__Exercise details__.
Explain in one to three sentences why, according to comment 4 in the comments below about UW and transit costs, the UW should consider expanding out of the city.
++++ Text provided ++++
Comments

1

Shorter: tax payers should pay for UW employees transit costs.

Fuck that.

2

Did they raise the price of the employee UPass? I could have sworn it was $54 per quarter, even for employees, back in 2016. Then again, I was a recently-graduated student working in a student position, so maybe I got the student rate? $50/month is half of the $99/month pass that works for trips $2.75 and under, so the school is paying for at least half of it.

3

It's because they are a state agency. It's the same reason the admin staff (accountants, HR, purchasing, IT) make 20% less than their Seattle/KC counterparts. With the notable exception of State Patrol and Ferries, state workers must make the same whether you live in Seattle or Omak.

4

The UW should consider expanding out of the city all together. Seattle is very rapidly approaching it's saturation point as far as population is concerned. There ought to be some consideration to reducing population density; overcrowding is bad for everyone.

6

Is the cost of a transit pass the main deterrence for using public transit? Its far cheaper than owning a car.

7

State of Washington has provided ORCA cards free of charge for all employees based in King County for the last 2 years. Going forward, will be King, Snohomish and Pierce. But UW operate independently.
++++ Dataset extract ++++
0.6294], ["Si", 0.1697, 0.8342, 0.6285], ["Si", 0.0042, 0.0034, 0.628], ["Si", 0.1698, 0.3357, 0.6293], ["Si", 0.3393, 0.667, 0.6289], ["Si", 0.3358, 0.1665, 0.6272], ["Si", 0.504, 0.4981, 0.6287], ["Si", 0.6698, 0.8297, 0.6264], ["Si", 0.5043, 0.9988, 0.6279], ["Si", 0.6691, 0.3333, 0.6272], ["Si", 0.8381, 0.6683, 0.6269], ["Si", 0.8321, 0.1649, 0.6275], ["C", 0.1682, 0.665, 0.6158], ["C", 0.3368, 0.9995, 0.6139], ["C", 0.1697, 0.1687, 0.6138], ["C", 0.3368, 0.4997, 0.6141], ["C", 0.5033, 0.8325, 0.6133], ["C", 0.502, 0.3323, 0.6136], ["C", 0.6689, 0.6642, 0.6129], ["C", 0.8358, 0.9997, 0.6138], ["C", 0.6684, 0.1669, 0.6133], ["C", 0.8351, 0.5003, 0.6132], ["C", 0.0041, 0.8363, 0.6137], ["C", 0.0009, 0.3323, 0.6144], ["Si", 0.1667, 0.6661, 0.5713], ["Si", 0.334, 0.9998, 0.5705], ["Si", 0.1671, 0.1672, 0.5705], ["Si", 0.3339, 0.4997, 0.5708], ["Si", 0.5002, 0.8328, 0.5703], ["Si", 0.5002, 0.3333, 0.5703], ["Si", 0.6664, 0.6656, 0.57], ["Si", 0.834, 0.0, 0.5703], ["Si", 0.667, 0.1667, 0.5702], ["Si", 0.8336, 0.4999, 0.5703], ["Si", 0.0008, 0.8342, 0.5704], ["Si", 0.0002, 0.3333, 0.5708], ["C", 0.1667, 0.5, 0.556], ["C", 0.3333, 0.8333, 0.556], ["C", 0.1667, 1.0, 0.556], ["C", 0.3333, 0.3333, 0.556], ["C", 0.5, 0.6667, 0.556], ["C", 0.5, 0.1667, 0.556], ["C", 0.6667, 0.5, 0.556], ["C", 0.8333, 0.8333, 0.556], ["C", 0.6667, 1.0, 0.556], ["C", 0.8333, 0.3333, 0.556], ["C", 0.0, 0.6667, 0.556], ["C", 0.0, 0.1667, 0.556], ["Si", 0.1667, 0.5, 0.5126], ["Si", 0.3333, 0.8333, 0.5126], ["Si", 0.1667, 1.0, 0.5126], ["Si", 0.3333, 0.3333, 0.5126], ["Si", 0.5, 0.6667, 0.5126], ["Si", 0.5, 0.1667, 0.5126], ["Si", 0.6667, 0.5, 0.5126], ["Si", 0.8333, 0.8333, 0.5126], ["Si", 0.6667, 1.0, 0.5126], ["Si", 0.8333, 0.3333, 0.5126], ["Si", 0.0, 0.6667, 0.5126], ["Si", 0.0, 0.1667, 0.5126], ["C", 0.1667, 0.6667, 0.4982], ["C", 0.3333, 0.0, 0.4982], ["C", 0.1667, 0.1667, 0.4982], ["C", 0.3333, 0.5, 0.4982], ["C", 0.5, 0.8333, 0.4982], ["C", 0.5, 0.3333, 0.4982], ["C", 0.6667, 0.6667, 0.4982], ["C", 0.8333, 0.0, 0.4982], ["C", 0.6667, 0.1667, 0.4982], ["C", 0.8333, 0.5, 0.4982], ["C", 0.0, 0.8333, 0.4982], ["C", 0.0, 0.3333, 0.4982], ["Si", 0.1667, 0.6667, 0.4549], ["Si", 0.3333, 0.0, 0.4549], ["Si", 0.1667, 0.1667, 0.4549], ["Si", 0.3333, 0.5, 0.4549], ["Si", 0.5, 0.8333, 0.4549], ["Si", 0.5, 0.3333, 0.4549], ["Si", 0.6667, 0.6667, 0.4549], ["Si", 0.8333, 0.0, 0.4549], ["Si", 0.6667, 0.1667, 0.4549], ["Si", 0.8333, 0.5, 0.4549], ["Si", 0.0, 0.8333, 0.4549], ["Si", 0.0, 0.3333, 0.4549], ["C", 1.0, 0.5, 0.4406], ["C", 0.1667, 0.8333, 0.4406], ["C", 0.0, 0.0, 0.4406], ["C", 0.1667, 0.3333, 0.4406], ["C", 0.3333, 0.6667, 0.4406], ["C", 0.3333, 0.1667, 0.4406], ["C", 0.5, 0.5, 0.4406], ["C", 0.6667, 0.8333, 0.4406], ["C", 0.5, 1.0, 0.4406], ["C", 0.6667, 0.3333, 0.4406], ["C", 0.8333, 0.6667, 0.4406], ["C", 0.8333, 0.1667, 0.4406], ["Si", 1.0, 0.5, 0.3972], ["Si", 0.1667, 0.8333, 0.3972], ["Si", 0.0, 0.0, 0.3972], ["Si", 0.1667, 0.3333, 0.3972], ["Si", 0.3333, 0.6667, 0.3972], ["Si", 0.3333, 0.1667, 0.3972], ["Si", 0.5, 0.5, 0.3972], ["Si", 0.6667, 0.8333, 0.3972], ["Si", 0.5, 1.0, 0.3972], ["Si", 0.6667, 0.3333, 0.3972], ["Si", 0.8333, 0.6667, 0.3972], ["Si", 0.8333, 0.1667, 0.3972], ["C", 0.1667, 0.6667, 0.3828], ["C", 0.3333, 0.0, 0.3828], ["C", 0.1667, 0.1667, 0.3828], ["C", 0.3333, 0.5, 0.3828], ["C", 0.5, 0.8333, 0.3828], ["C", 0.5, 0.3333, 0.3828], ["C", 0.6667, 0.6667, 0.3828], ["C", 0.8333, 0.0, 0.3828], ["C", 0.6667, 0.1667, 0.3828], ["C", 0.8333, 0.5, 0.3828], ["C", 0.0, 0.8333, 0.3828], ["C", 0.0, 0.3333, 0.3828], ["H", 0.1667, 0.6667, 0.3582], ["H", 0.3333, 0.0, 0.3582], ["H", 0.1667, 0.1667, 0.3582], ["H", 0.3333, 0.5, 0.3582], ["H", 0.5, 0.8333, 0.3582], ["H", 0.5, 0.3333, 0.3582], ["H", 0.6667, 0.6667, 0.3582], ["H", 0.8333, 0.0, 0.3582], ["H", 0.6667, 0.1667, 0.3582], ["H", 0.8333, 0.5, 0.3582], ["H", 0.0, 0.8333, 0.3582], ["H", 0.0, 0.3333, 0.3582], ["Si", 0.9936, 0.4985, 0.0009], ["Si", 0.1658, 0.8406, 0.9971], ["Si", 0.995, 0.0001, 0.0], ["Si", 0.1645, 0.3351, 0.0008], ["Si", 0.3273, 0.6641, 0.9989], ["Si", 0.3299, 0.1691, 0.0004], ["Si", 0.5008, 0.5032, 0.0026], ["Si", 0.6652, 0.8314, 0.9985], ["Si", 0.4976, 0.9979, 0.9993], ["Si", 0.6608, 0.331, 0.0012], ["Si", 0.8289, 0.6615, 0.0001], ["Si", 0.831, 0.1669, 0.0004], ["C", 0.163, 0.6693, 0.0128], ["C", 0.3324, 0.0027, 0.0137], ["C", 0.1621, 0.1665, 0.0143], ["C", 0.3311, 0.5012, 0.0146], ["C", 0.4964, 0.8298, 0.0133], ["C", 0.4959, 0.3334, 0.0152], ["C", 0.6671, 0.6679, 0.0152], ["C", 0.8303, 0.9996, 0.0144], ["C", 0.6634, 0.1647, 0.0142], ["C", 0.8294, 0.4978, 0.0153], ["C", 0.9968, 0.8329, 0.0128], ["C", 0.9984, 0.3342, 0.0146], ["Si", 0.1663, 0.6679, 0.057], ["Si", 0.3331, 0.0003, 0.0572], ["Si", 0.1655, 0.1665, 0.0577], ["Si", 0.3329, 0.5007, 0.0579], ["Si", 0.4993, 0.8322, 0.057], ["Si", 0.4992, 0.3329, 0.0581], ["Si", 0.6672, 0.6673, 0.0579], ["Si", 0.8326, 0.9995, 0.0575], ["Si", 0.6658, 0.1658, 0.0575], ["Si", 0.8327, 0.4997, 0.058], ["Si", 0.9996, 0.8331, 0.057], ["Si", 0.9997, 0.3332, 0.0578], ["C", 0.1667, 0.5, 0.072], ["C", 0.3333, 0.8333, 0.072], ["C", 0.1667, 1.0, 0.072], ["C", 0.3333, 0.3333, 0.072], ["C", 0.5, 0.6667, 0.072], ["C", 0.5, 0.1667, 0.072], ["C", 0.6667, 0.5, 0.072], ["C", 0.8333, 0.8333, 0.072], ["C", 0.6667, 1.0, 0.072], ["C", 0.8333, 0.3333, 0.072], ["C", 0.0, 0.6667, 0.072], ["C", 0.0, 0.1667, 0.072], ["Si", 0.1667, 0.5, 0.1154], ["Si", 0.3333, 0.8333, 0.1154], ["Si", 0.1667, 1.0, 0.1154], ["Si", 0.3333, 0.3333, 0.1154], ["Si", 0.5, 0.6667, 0.1154], ["Si", 0.5, 0.1667, 0.1154], ["Si", 0.6667, 0.5, 0.1154], ["Si", 0.8333, 0.8333, 0.1154], ["Si", 0.6667, 1.0, 0.1154], ["Si", 0.8333, 0.3333, 0.1154], ["Si", 0.0, 0.6667, 0.1154], ["Si", 0.0, 0.1667, 0.1154], ["C", 0.1667, 0.6667, 0.1299], ["C", 0.3333, 0.0, 0.1299], ["C", 0.1667, 0.1667, 0.1299], ["C", 0.3333, 0.5, 0.1299], ["C", 0.5, 0.8333, 0.1299], ["C", 0.5, 0.3333, 0.1299], ["C", 0.6667, 0.6667, 0.1299], ["C", 0.8333, 0.0, 0.1299], ["C", 0.6667, 0.1667, 0.1299], ["C", 0.8333, 0.5, 0.1299], ["C", 0.0, 0.8333, 0.1299], ["C", 0.0, 0.3333, 0.1299], ["Si", 0.1667, 0.6667, 0.1731], ["Si", 0.3333, 0.0, 0.1731], ["Si", 0.1667, 0.1667, 0.1731], ["Si", 0.3333, 0.5, 0.1731], ["Si", 0.5, 0.8333, 0.1731], ["Si", 0.5, 0.3333, 0.1731], ["Si", 0.6667, 0.6667, 0.1731], ["Si", 0.8333, 0.0, 0.1731], ["Si", 0.6667, 0.1667, 0.1731], ["Si", 0.8333, 0.5, 0.1731], ["Si", 0.0, 0.8333, 0.1731], ["Si", 0.0, 0.3333, 0.1731], ["C", 1.0, 0.5, 0.1874], ["C", 0.1667, 0.8333, 0.1874], ["C", 0.0, 0.0, 0.1874], ["C", 0.1667, 0.3333, 0.1874], ["C", 0.3333, 0.6667, 0.1874], ["C", 0.3333, 0.1667, 0.1874], ["C", 0.5, 0.5, 0.1874], ["C", 0.6667, 0.8333, 0.1874], ["C", 0.5, 1.0, 0.1874], ["C", 0.6667, 0.3333, 0.1874], ["C", 0.8333, 0.6667, 0.1874], ["C", 0.8333, 0.1667, 0.1874], ["Si", 1.0, 0.5, 0.2308], ["Si", 0.1667, 0.8333, 0.2308], ["Si", 0.0, 0.0, 0.2308], ["Si", 0.1667, 0.3333, 0.2308], ["Si", 0.3333, 0.6667, 0.2308], ["Si", 0.3333, 0.1667, 0.2308], ["Si", 0.5, 0.5, 0.2308], ["Si", 0.6667, 0.8333, 0.2308], ["Si", 0.5, 1.0, 0.2308], ["Si", 0.6667, 0.3333, 0.2308], ["Si", 0.8333, 0.6667, 0.2308], ["Si", 0.8333, 0.1667, 0.2308], ["C", 0.1667, 0.6667, 0.2453], ["C", 0.3333, 0.0, 0.2453], ["C", 0.1667, 0.1667, 0.2453], ["C", 0.3333, 0.5, 0.2453], ["C", 0.5, 0.8333, 0.2453], ["C", 0.5, 0.3333, 0.2453], ["C", 0.6667, 0.6667, 0.2453], ["C", 0.8333, 0.0, 0.2453], ["C", 0.6667, 0.1667, 0.2453], ["C", 0.8333, 0.5, 0.2453], ["C", 0.0, 0.8333, 0.2453], ["C", 0.0, 0.3333, 0.2453], ["H", 0.1667, 0.6667, 0.2698], ["H", 0.3333, 0.0, 0.2698], ["H", 0.1667, 0.1667, 0.2698], ["H", 0.3333, 0.5, 0.2698], ["H", 0.5, 0.8333, 0.2698], ["H", 0.5, 0.3333, 0.2698], ["H", 0.6667, 0.6667, 0.2698], ["H", 0.8333, 0.0, 0.2698], ["H", 0.6667, 0.1667, 0.2698], ["H", 0.8333, 0.5, 0.2698], ["H", 0.0, 0.8333, 0.2698], ["H", 0.0, 0.3333, 0.2698], ["O", 0.9961, 0.0068,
++++
__Solution for this exercise__.
Comment 4 says that Seattle is very rapidly approaching its saturation point in terms of population. It adds that some consideration ought to be given to reducing population density, because overcrowding is bad for everyone.